ABOUT THIS EXERCISE: List every assertion (assert! or assert_eq! statement) on the removed lines, those starting with a minus sign, in the commit diff on single spill file shuffle tests. Keep them in order and leave out the minus signs.

DOCUMENT SECTION:
════════════════

Add unit tests for single spill file shuffle behavior

Shekharrajak · Shekharrajak · commit 4ca6eac2db3d · 2026-04-09T23:42:23.000+05:30
diff --git a/native/shuffle/src/shuffle_writer.rs b/native/shuffle/src/shuffle_writer.rs
@@ -374,25 +374,20 @@ mod test {
 
         repartitioner.insert_batch(batch.clone()).await.unwrap();
 
-        {
-            let partition_writers = repartitioner.partition_writers();
-            assert_eq!(partition_writers.len(), 2);
-
-            assert!(!partition_writers[0].has_spill_file());
-            assert!(!partition_writers[1].has_spill_file());
-        }
+        // before spill, no spill files should exist
+        assert_eq!(repartitioner.spill_count_files(), 0);
 
         repartitioner.spill().unwrap();
 
-        // after spill, there should be spill files
-        {
-            let partition_writers = repartitioner.partition_writers();
-            assert!(partition_writers[0].has_spill_file());
-            assert!(partition_writers[1].has_spill_file());
-        }
+        // after spill, exactly one combined spill file should exist (not one per partition)

════════════════

PROVIDED RECORDS:
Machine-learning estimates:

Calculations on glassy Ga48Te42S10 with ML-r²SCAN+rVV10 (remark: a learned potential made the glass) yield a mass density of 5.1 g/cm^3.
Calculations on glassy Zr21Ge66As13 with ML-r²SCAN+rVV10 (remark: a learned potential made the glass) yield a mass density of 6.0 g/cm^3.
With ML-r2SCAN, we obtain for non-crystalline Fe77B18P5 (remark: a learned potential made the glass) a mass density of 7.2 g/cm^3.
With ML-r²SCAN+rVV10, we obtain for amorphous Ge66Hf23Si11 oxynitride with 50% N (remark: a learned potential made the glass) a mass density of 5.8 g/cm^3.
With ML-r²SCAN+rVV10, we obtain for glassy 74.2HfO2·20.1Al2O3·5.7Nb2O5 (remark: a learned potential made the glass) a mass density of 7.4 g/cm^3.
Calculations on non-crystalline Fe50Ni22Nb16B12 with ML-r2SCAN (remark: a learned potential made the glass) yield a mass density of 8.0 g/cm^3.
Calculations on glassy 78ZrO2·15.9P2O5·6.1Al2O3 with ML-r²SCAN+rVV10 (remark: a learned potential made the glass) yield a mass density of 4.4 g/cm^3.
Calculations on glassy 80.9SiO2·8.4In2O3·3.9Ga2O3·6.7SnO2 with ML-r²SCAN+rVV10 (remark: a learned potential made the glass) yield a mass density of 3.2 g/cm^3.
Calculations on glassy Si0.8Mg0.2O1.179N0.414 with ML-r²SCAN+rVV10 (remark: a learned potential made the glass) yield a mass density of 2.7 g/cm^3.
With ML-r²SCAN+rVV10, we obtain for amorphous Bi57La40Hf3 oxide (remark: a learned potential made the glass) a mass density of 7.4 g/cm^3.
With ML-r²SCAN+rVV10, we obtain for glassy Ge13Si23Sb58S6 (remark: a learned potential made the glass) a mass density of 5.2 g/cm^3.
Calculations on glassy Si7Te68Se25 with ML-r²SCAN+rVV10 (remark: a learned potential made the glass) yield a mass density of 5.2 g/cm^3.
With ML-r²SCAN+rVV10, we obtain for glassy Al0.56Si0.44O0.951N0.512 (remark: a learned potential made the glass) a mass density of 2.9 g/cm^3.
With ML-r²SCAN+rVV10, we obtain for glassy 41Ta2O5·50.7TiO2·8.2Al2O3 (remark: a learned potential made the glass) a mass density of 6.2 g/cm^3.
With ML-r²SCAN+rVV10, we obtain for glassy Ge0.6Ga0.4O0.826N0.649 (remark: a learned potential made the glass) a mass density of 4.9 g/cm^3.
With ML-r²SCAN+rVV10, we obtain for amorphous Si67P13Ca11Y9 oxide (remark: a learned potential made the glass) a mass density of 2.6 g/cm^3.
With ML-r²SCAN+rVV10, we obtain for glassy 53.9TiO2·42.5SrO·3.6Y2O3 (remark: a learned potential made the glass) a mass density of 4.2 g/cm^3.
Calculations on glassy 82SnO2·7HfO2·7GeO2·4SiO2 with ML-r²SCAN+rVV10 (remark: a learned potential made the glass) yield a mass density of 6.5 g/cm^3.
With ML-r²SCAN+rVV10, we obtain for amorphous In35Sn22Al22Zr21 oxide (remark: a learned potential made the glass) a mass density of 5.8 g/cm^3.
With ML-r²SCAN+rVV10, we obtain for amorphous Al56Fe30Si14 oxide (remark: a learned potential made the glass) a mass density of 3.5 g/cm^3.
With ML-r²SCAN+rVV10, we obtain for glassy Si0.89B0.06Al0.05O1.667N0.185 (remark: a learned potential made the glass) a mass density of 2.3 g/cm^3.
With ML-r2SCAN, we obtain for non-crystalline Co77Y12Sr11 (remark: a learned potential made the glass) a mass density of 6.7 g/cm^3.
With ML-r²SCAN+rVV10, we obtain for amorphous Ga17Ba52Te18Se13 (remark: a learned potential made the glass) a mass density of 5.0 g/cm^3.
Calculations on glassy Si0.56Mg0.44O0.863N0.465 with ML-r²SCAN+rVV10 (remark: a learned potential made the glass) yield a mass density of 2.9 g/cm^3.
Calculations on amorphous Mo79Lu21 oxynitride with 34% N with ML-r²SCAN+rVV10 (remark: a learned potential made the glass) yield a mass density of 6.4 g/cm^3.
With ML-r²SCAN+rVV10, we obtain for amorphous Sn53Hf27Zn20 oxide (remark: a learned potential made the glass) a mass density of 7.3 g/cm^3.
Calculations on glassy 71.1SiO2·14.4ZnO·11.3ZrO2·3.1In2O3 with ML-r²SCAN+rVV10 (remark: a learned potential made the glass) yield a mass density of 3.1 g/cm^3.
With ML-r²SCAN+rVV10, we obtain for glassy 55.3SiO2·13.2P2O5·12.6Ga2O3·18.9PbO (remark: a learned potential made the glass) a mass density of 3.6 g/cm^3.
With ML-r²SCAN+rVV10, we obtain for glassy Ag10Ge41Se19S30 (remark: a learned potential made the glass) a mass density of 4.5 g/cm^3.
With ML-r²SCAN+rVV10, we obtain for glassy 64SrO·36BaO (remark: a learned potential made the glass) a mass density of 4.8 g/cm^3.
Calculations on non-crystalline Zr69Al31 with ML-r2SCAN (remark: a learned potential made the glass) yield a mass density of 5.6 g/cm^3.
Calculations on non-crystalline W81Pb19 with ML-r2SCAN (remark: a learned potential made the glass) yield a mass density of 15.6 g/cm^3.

════════════════

THE ANSWER:
- `assert_eq!(partition_writers.len(), 2);`
- `assert!(!partition_writers[0].has_spill_file());`
- `assert!(!partition_writers[1].has_spill_file());`
- `assert!(partition_writers[0].has_spill_file());`
- `assert!(partition_writers[1].has_spill_file());`